Print, from the listing below, the lines starting at the line containing "[r2SCAN] Mg3Al (space" and ending at the line containing "[r2SCAN] hexagonal Ti3Co2Zn3", exactly as they stand, and print nothing else.

Segment Start: Data to process

Computed values

Formula & Case & Method & Density of states within about 0.2 eV of the Fermi level [states/eV per atom] & Mean Fermi velocity [10⁵ m/s] \\
\hline
AlB2-type niobium diboride & +0.5% [1$\bar{1}$00] uniaxial strain & WC & 0.341 & 8.133 \\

r2SCAN+rVV10 run on AgCd2GaSe2S2 (Cm) finished: bulk modulus K = 52 GPa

Simulation summary

## hexagonal AlVO$_4$ (space group P6$_3$mc)
DFT (r2SCAN) results
powder d: 1.83 pm/V
largest d with pump and harmonic polarised alike: 3.09 pm/V
Miller ratio: 0.607 pm/V

## monoclinic MgZn$_2$O$_3$ (space group Cc)
DFT (r2SCAN) results
powder d: 4.54 pm/V
largest d with pump and harmonic polarised alike: 6.57 pm/V
Miller ratio: 0.232 pm/V

## Ba3SrCa2Mo2O12 (space group P-4m2)
DFT (r2SCAN) results
powder d: 0.22 pm/V
largest d with pump and harmonic polarised alike: 0.31 pm/V
Miller ratio: 0.006 pm/V

## orthorhombic BaAg$_2$SiS$_4$ (space group I222)
DFT (r2SCAN) results
powder d: 5.11 pm/V
largest d with pump and harmonic polarised alike: 6.98 pm/V
Miller ratio: 0.052 pm/V

## tetragonal AgBi(SeO$_4$)$_2$ (space group I$\bar{4}$)
DFT (r2SCAN) results
powder d: 5.15 pm/V
largest d with pump and harmonic polarised alike: 7.03 pm/V
Miller ratio: 0.110 pm/V

## hexagonal Ca$_7$H$_{12}$Cl$_2$ (space group P$\bar{6}$)
DFT (r2SCAN) results
powder d: 0.16 pm/V
largest d with pump and harmonic polarised alike: 0.23 pm/V
Miller ratio: 0.006 pm/V

## orthorhombic MgCdTe$_2$ (space group Pmc2$_1$)
DFT (r2SCAN) results
powder d: 15.2 pm/V
largest d with pump and harmonic polarised alike: 30.1 pm/V
Miller ratio: 0.123 pm/V

## hexagonal ZnS (space group P6$_3$mc)
DFT (r2SCAN) results
powder d: 6.14 pm/V
largest d with pump and harmonic polarised alike: 11.5 pm/V
Miller ratio: 0.071 pm/V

DFT results

Crystal  Space group  Case  Theory  Remark  Hole mass (harmonic mean over directions) [m_e]
Al8C4S3O  R3m  -  DFT (r2SCAN)  doubtful  0.521
orthorhombic Sn3MgO4  Amm2, #38  2D form, 1L  PBE+D3(BJ)  doubtful  8.890
rhombohedral Cs2NaGaCl6  R-3m, #166  -  DFT (PBE)  -  2.494
Cs2PdHgI5Cl  Fmm2  -  DFT (PBE)  doubtful  1.307
monoclinic MgCd4ZnS6  Pm, #6  -  BLYP  -  0.434
orthorhombic ordered W0.5Mo0.5Se2  Pmma, #51  2D form, 3 ML  DFT (r2SCAN)  -  0.895
monoclinic AlCl3  C2/m, #12  2D form, 1L  PBE+D3(BJ)  doubtful  1.973
monoclinic ordered ZnSn0.5Si0.5N2  Pc, #7  -  DFT (PBEsol)  -  0.527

Computed values

[r²SCAN+rVV10] NH4F (space group P-43m): elastic stiffness C11 = 97.3 GPa, elastic stiffness C12 = 36.6 GPa, elastic stiffness C44 = 25.6 GPa
[r2SCAN] monoclinic rubidium oxalate (space group P21/c, No. 14): elastic stiffness C11 = 42.2 GPa, elastic stiffness C12 = 18.3 GPa, elastic stiffness C13 = 15.6 GPa, elastic stiffness C22 = 37.9 GPa, elastic stiffness C23 = 18.1 GPa, elastic stiffness C33 = 52.1 GPa
[r2SCAN] monoclinic La3Ni2Si4 (space group C2/m, No. 12): elastic stiffness C11 = 155 GPa, elastic stiffness C12 = 66.6 GPa, elastic stiffness C13 = 53.0 GPa, elastic stiffness C22 = 161 GPa, elastic stiffness C23 = 67.4 GPa, elastic stiffness C33 = 161 GPa
[r2SCAN] tetragonal CaYMg2Au4 (space group P4/mmm, No. 123): elastic stiffness C11 = 96.4 GPa, elastic stiffness C12 = 71.1 GPa, elastic stiffness C13 = 62.5 GPa, elastic stiffness C33 = 101 GPa, elastic stiffness C44 = 12.3 GPa, elastic stiffness C66 = 21.2 GPa
[r2SCAN] rhombohedral BaAu6Si (space group R-3m, No. 166): elastic stiffness C11 = 145 GPa, elastic stiffness C12 = 85.8 GPa, elastic stiffness C13 = 67.9 GPa, elastic stiffness C33 = 108 GPa, elastic stiffness C44 = 7.9 GPa, elastic stiffness C14 = 1.3 GPa
[r2SCAN] rhombohedral Mn3FeSi4 (space group R3, No. 146): elastic stiffness C11 = 332 GPa, elastic stiffness C12 = 111 GPa, elastic stiffness C13 = 122 GPa, elastic stiffness C33 = 343 GPa, elastic stiffness C44 = 120 GPa, elastic stiffness C14 = 16.7 GPa
[r²SCAN+rVV10] triclinic C6H12CaN4O9S2 (space group P-1, No. 2): elastic stiffness C24 = -5.0 GPa, elastic stiffness C25 = -1.8 GPa, elastic stiffness C26 = -4.5 GPa, elastic stiffness C34 = 1.1 GPa, elastic stiffness C35 = -3.9 GPa, elastic stiffness C36 = -1.2 GPa
[r²SCAN+rVV10] monoclinic InAlTe3 (space group Cc, No. 9): elastic stiffness C11 = 52.2 GPa, elastic stiffness C12 = 16.5 GPa, elastic stiffness C13 = 9.9 GPa, elastic stiffness C22 = 44.0 GPa, elastic stiffness C23 = 13.5 GPa, elastic stiffness C33 = 63.1 GPa
[r2SCAN] Ti3MoIn2 (space group Cmmm): elastic stiffness C11 = 230 GPa, elastic stiffness C12 = 53.6 GPa, elastic stiffness C13 = 104 GPa, elastic stiffness C22 = 233 GPa, elastic stiffness C23 = 107 GPa, elastic stiffness C33 = 159 GPa
[r2SCAN] monoclinic Mn5Si (space group C2/m, No. 12): elastic stiffness C46 = 14.0 GPa
[r2SCAN] monoclinic BaScBS4 (space group P21/m, No. 11) (remark: elastically unstable): elastic stiffness C44 = 27.5 GPa, elastic stiffness C55 = 26.8 GPa, elastic stiffness C66 = -20.9 GPa, elastic stiffness C15 = -22.4 GPa, elastic stiffness C25 = 0.6 GPa, elastic stiffness C35 = 0.7 GPa
[r2SCAN] Mg3Al (space group Pm-3m): elastic stiffness C11 = 78.3 GPa, elastic stiffness C12 = 33.4 GPa, elastic stiffness C44 = 31.9 GPa
[r2SCAN] Ca4Ni2CuC5 (space group C2/m): elastic stiffness C46 = 1.0 GPa
[r2SCAN] hexagonal Ti3Co2Zn3 (space group P-62m, No. 189): elastic stiffness C11 = 223 GPa, elastic stiffness C12 = 103 GPa, elastic stiffness C13 = 91.1 GPa, elastic stiffness C33 = 200 GPa, elastic stiffness C44 = 51.6 GPa
[r2SCAN] Mg4MnPt5 (space group P4/mmm): elastic stiffness C11 = 251 GPa, elastic stiffness C12 = 67.4 GPa, elastic stiffness C13 = 120 GPa, elastic stiffness C33 = 185 GPa, elastic stiffness C44 = 91.3 GPa, elastic stiffness C66 = 64.3 GPa
[r2SCAN] orthorhombic ErCuS2 (space group Pnma, No. 62): elastic stiffness C11 = 118 GPa, elastic stiffness C12 = 49.0 GPa, elastic stiffness C13 = 63.5 GPa, elastic stiffness C22 = 141 GPa, elastic stiffness C23 = 51.2 GPa, elastic stiffness C33 = 142 GPa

Calculated properties

gaseous MoCl4Br, name: bromotetrachloromolybdenum by ωB97X-D3(BJ) => widest Cl–Mo–Cl angle 171 deg
gaseous Mo(CF3)Cl5, name: pentachloro(trifluoromethyl)molybdenum by ωB97X-D3(BJ) => widest Cl–Mo–Cl angle 169 deg
gaseous MoEtCl4, name: tetrachloro(ethyl)molybdenum by ωB97X-D3(BJ) => widest Cl–Mo–Cl angle 163 deg
gaseous Mo(CF3)Cl5⁻, doublet, anion of: pentachloro(trifluoromethyl)molybdenum by ωB97X-D3(BJ) => widest Cl–Mo–Cl angle 172 deg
Computed values

Q: What does v2-sregTM give for Sc substituting for Pt in L12 FePt3 (Pm-3m) (4.17% Sc) (remark: not the ground state)?
A: The density of states N(E) averaged over approximately EF ± 0.4 eV is 0.868 states/eV per atom, the spin polarization near EF is -35.57 %, the total magnetization of the cell is 33.48 μB and the largest local magnetic moment (spin contribution) is 3.297 μB.

Task: estimate the HSE06@PBE result for a sheet of WMoSSe3 (Pm) (2 layers) (remark: doubtful).
Answer: ionization energy 5.56 eV

Task: estimate the DFT-HSE06 result for a neutral Au-on-In antisite defect (Au_In) (site 5 of 6) in AgIn₆Au₅Sn₃ (P1) (30 atoms/cell).
Answer: density of states N(E) averaged over approximately EF ± 0.4 eV 0.305 states/eV per atom

Q: What does DFT-PBEsol give for a neutral Ni-site vacancy (V_Ni) in Nb₃Ni (Pm-3n) (Ni-rich case, periodic cell with 32 atoms)?
A: The E_form is 3.38 eV.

Crystal & Symmetry & Method & Average volume per atom [Å^3/atom] \\
\hline
orthorhombic Rh$_{2}$IrIn$_{3}$ & #71 & r2SCAN & 16.6 \\
monoclinic Ba$_{4}$MnIr$_{4}$Cu & #10 & r2SCAN & 33.1 \\
orthorhombic CsV$_{7}$Cr$_{2}$Sn$_{7}$Sb$_{4}$ & #65 & r²SCAN+rVV10 & 23.2 \\
trigonal Cu$_{18}$MnIn$_{9}$Ga$_{7}$HfO$_{36}$ & #156 & r2SCAN & 12.5 \\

First-principles data

| crystal | space group | case | method | remark | theoretical bandgap energy [eV] | expt. |
|---|---|---|---|---|---|---|
| SrHfBi2Sb4 | P4/mmm | - | PBEsol | - | 0.0 | - |
| Ba2ZrSnO6 | P4/mmm | - | PBEsol | - | 2.9 | BaZr0.5Sn0.5O3 (alloy, Pm-3m): band gap = 4.2 eV (UV-vis diffuse reflectance at room temperature) |
| Sr2HfSnO6 | P4/mmm | - | PBEsol+SOC | - | 2.7 | - |
| CdHfO3 | R3c | - | B3LYP | - | 4.5 | - |
| NaLi2CuTiSe4 | P-42m | - | HSE06 | - | 2.6 | - |
| WS2 | P6_3/mmc | biaxial ε∥ = +1.6%, (0001) plane | GW (G0W0 from LDA) | - | 1.3 | unstrained WS2 (2H, P63/mmc): band gap = 1.35 eV |
| sarcopside-type Ni3P2O8 | - | - | HSE06 | - | 5.0 | band gap = 4.74 eV (powder, diffuse reflectance) |
| cubic SrTiO3 | - | +1.2% [111] uniaxial strain | GW (G0W0 from PBEsol) | - | 3.3 | unstrained SrTiO3 (Pm-3m): band gap = 3.2 eV (bulk) |
| Ta3VO10 | Pm | - | PBE | - | 1.0 | - |
| epsilon-Fe | - | +3% strain along the [11-20] axis, no transverse cell relaxation | AM05 | doubtful | 0.0 | unstrained Fe (Im-3m): band gap = 0 eV (a metal, no gap) |
| HgAlO2 | R-3m | - | r2SCAN+D3(BJ) | - | 0.0 | - |
| WMo3S6Se2 | Cm | 1.5 GPa | HSE06@PBE | - | 1.2 | - |
| Na3Cl2I | P-6m2 | - | HSE06@PBE | - | 3.5 | - |
| CuCsClI | P4/mmm | - | HSE06 | - | 1.8 | - |
| WMoS4 | P-3m1 | -3% biaxial strain in the (0001) plane, other dimensions held | PBE0@PBE | - | 1.9 | unstrained WMoS4 (alloy, P63/mmc): band gap = 1.4 eV (photoluminescence at ambient conditions) |
| InBSb2 | P3m1 | - | RPBE+D3 | - | 0.0 | - |
| Au2ZnSiS4 | I-42m | - | HSE06 | - | 1.4 | - |
| Fe2CoNi | Fm-3m | - | r2SCAN | - | 0.0 | - |
| Al2NP | P3m1 | - | HSE06+D3(BJ) | - | 0.2 | - |
| 2H-AlP | - | biaxial ε∥ = -3.6%, (11-20) plane | r2SCAN | - | 1.5 | unstrained AlP (sphalerite, F-43m): band gap = 2.5 eV (298 K) |
| Ta2NbVO10 | Pm | +1% [100] uniaxial strain | r2SCAN | - | 1.8 | - |
| SnSi2GeO8 | C2 | +1.2% uniaxial strain along [010] | HSE06 | - | 5.3 | - |
| Sr2ZrPbO6 | Fm-3m | - | HSE06@PBE | - | 4.5 | - |
| In3AlN4 | Pm | -3% biaxial strain in the (001) plane | PBEsol+D3(BJ) | - | 0.5 | - |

Segment End: Data to process

Result -
[r2SCAN] Mg3Al (space group Pm-3m): elastic stiffness C11 = 78.3 GPa, elastic stiffness C12 = 33.4 GPa, elastic stiffness C44 = 31.9 GPa
[r2SCAN] Ca4Ni2CuC5 (space group C2/m): elastic stiffness C46 = 1.0 GPa
[r2SCAN] hexagonal Ti3Co2Zn3 (space group P-62m, No. 189): elastic stiffness C11 = 223 GPa, elastic stiffness C12 = 103 GPa, elastic stiffness C13 = 91.1 GPa, elastic stiffness C33 = 200 GPa, elastic stiffness C44 = 51.6 GPa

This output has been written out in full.